Or, a True Story of Family Conflict, Fashionable Vice, and Financial Ruin in Regency Britain

by Nicola Phillips

Pub Date: Sept. 3rd, 2013
ISBN: 978-0-465-00892-6
Publisher: Basic Books

British academic Phillips (History/Kingston Univ.; Women in Business, 1700-1850, 2006) portrays an entire social history through the sad unraveling of one newly rich family ruined by the rakish pursuits (blending into criminality) of the sole son and heir.

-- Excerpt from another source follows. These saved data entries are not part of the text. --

When rhombohedral carbon (space group R-3m, No. 166) (at 3 GPa) is calculated with rev-vdW-DF2 (remark: doubtful: the cell's symmetry or starting geometry may have kept it from a lower structure), the C44 is -311.2 GPa.
We ran GW (G₀W₀@PBE) on indium phosphide (uniaxial strain ∥ [111]: -1%) and found that its calculated E$_{g}$ (direct) is 1.172 eV. Measurements on unstrained InP (F-43m) find a band gap of 1.34 eV (298 K).
When trigonal Pd$_{2}$In$_{3}$ (space group P-3m1, No. 164) is calculated with DFT-PBE, the density of electronic states g(E) within roughly 0.2 eV on either side of the Fermi level is 0.285 states/eV per atom.
When Si2GeSn (space group Fmm2) (-1.5% uniaxial strain along [010], other dimensions held) is calculated with DFT (r2SCAN), the average nearest-neighbour interatomic distance is 2.437 angstrom, the minimum first-shell distance around Si is 2.377 angstrom and the d$_{max}$ from Si to its first coordination shell is 2.613 angstrom.
We ran PBE+D3(BJ) on cubic beryllium carbide (space group Fm-3m, No. 225) and found that its atomic volume is 6.6 Å³ per atom. Measurements on it find a volume of 6.77 Å³/atom (diffraction).
We ran RPBE on AuAl2 (space group Fm-3m) (on the lattice of AuIn2) and found that its density of electronic states g(E) within roughly 0.2 eV on either side of the Fermi level is 0.372 states/eV per atom and its mean Fermi velocity ⟨v$_{F}$⟩ is 10.02 10⁵ m/s.
We ran DFT-PBEsol on orthorhombic nickel monoboride (space group Cmcm, No. 63) and found that its electron-phonon interaction constant lambda is 0.224 and its 300 K electron mean free path is 11.65 nm.
We ran DFT-PBE on rock-salt CsF (space group Fm-3m) and found that its m$_{e}$* is 0.43 m_e.
When wurtzite silicon carbide (at 6 GPa) is calculated with GFN1-xTB (tight binding), the atomic volume is 11.0 Å³ per atom. Measurements on SiC (P63mc) at ambient pressure find a volume of 10.34 Å³/atom (diffraction).
When tetragonal CaRh$_{2}$P$_{2}$ (space group I4/mmm, No. 139) is calculated with PET-OMAD-S (machine-learned potential) (remark: without LO-TO splitting), the maximum zone-center phonon frequency (no LO-TO splitting) is 439 cm^-1.
We ran optB88-vdW on tetragonal AgAl (space group I4$_{1}$/amd, No. 141) and found that its atomic volume is 17.0 Å³ per atom. Experimentally, AgAl (R-3m) has a volume of 17.18 Å³/atom (diffraction).
We ran DFT-PBEsol on tetragonal HfNbCSi (space group P4/mmm, No. 123) and found that its E$_{form}$ is -0.14 eV per atom.
When cubic cuprous oxide (space group Pn-3m, No. 224) (ε = +1.5% along [001], all other strain components zero) is calculated with PBE+D3(BJ), the E(ε) − E(0) is 1.105 meV/atom and the σ (uniaxial, tension positive) is 1.796 GPa.
We ran DFT (LDA) on rock-salt CaO (space group Fm-3m) and found that its bulk elastic modulus is 130 GPa. In experiments on it, the bulk modulus is 113 GPa (lime, 298 K).
When LaAuSn (space group P63mc) is calculated with DFT-PBEsol, the E$_{form}$ is -0.90 eV per atom.
When NaLi2Sb (space group Fm-3m) (at 7.5 GPa) is calculated with GW (G₀W₀@PBE), the calculated E$_{g}$ (direct) is 3.350 eV.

In the late 1700s, William Jackson was a middling-born Englishman of the merchant class who ventured from Exeter to India to make his fortune. Jackson did indeed work his way up in the East India Company, and he married well and produced a son, also named William. But in 1798, a violent run-in with an ascendant poligar (chieftain) led to Jackson's disgrace and dismissal. He returned to England a wealthy man, however, and moved his family to the fashionable town of Bath. Son William was the apple of his father’s eye, imbued with his sense of entitlement and hopes for social advancement but, unfortunately, Phillips writes, lacking in Jackson's self-discipline and probity. The boy bounced around various elite schools, proving himself “the most turbulent and refractory of pupils.” By age 16, William had fallen in with a group of aristocratic scoundrels in London who frequented prostitutes, ran up debts and drank prodigiously. A stint in the military ended badly, leaving the “thorny question of William’s status and condition in life...once more at the heart of the dispute between father and son.” Their feud deepened with William's trail of rash debts, which led to incarceration in various debtors’ prisons and ultimately the threat of hanging. Jackson finally washed his hands of his son, who was eventually transported to Australia. The author draws heavily from Jackson’s own unpublished memoir, as well as extensive research in Britain's Georgian era.

An immensely readable work of literary depths.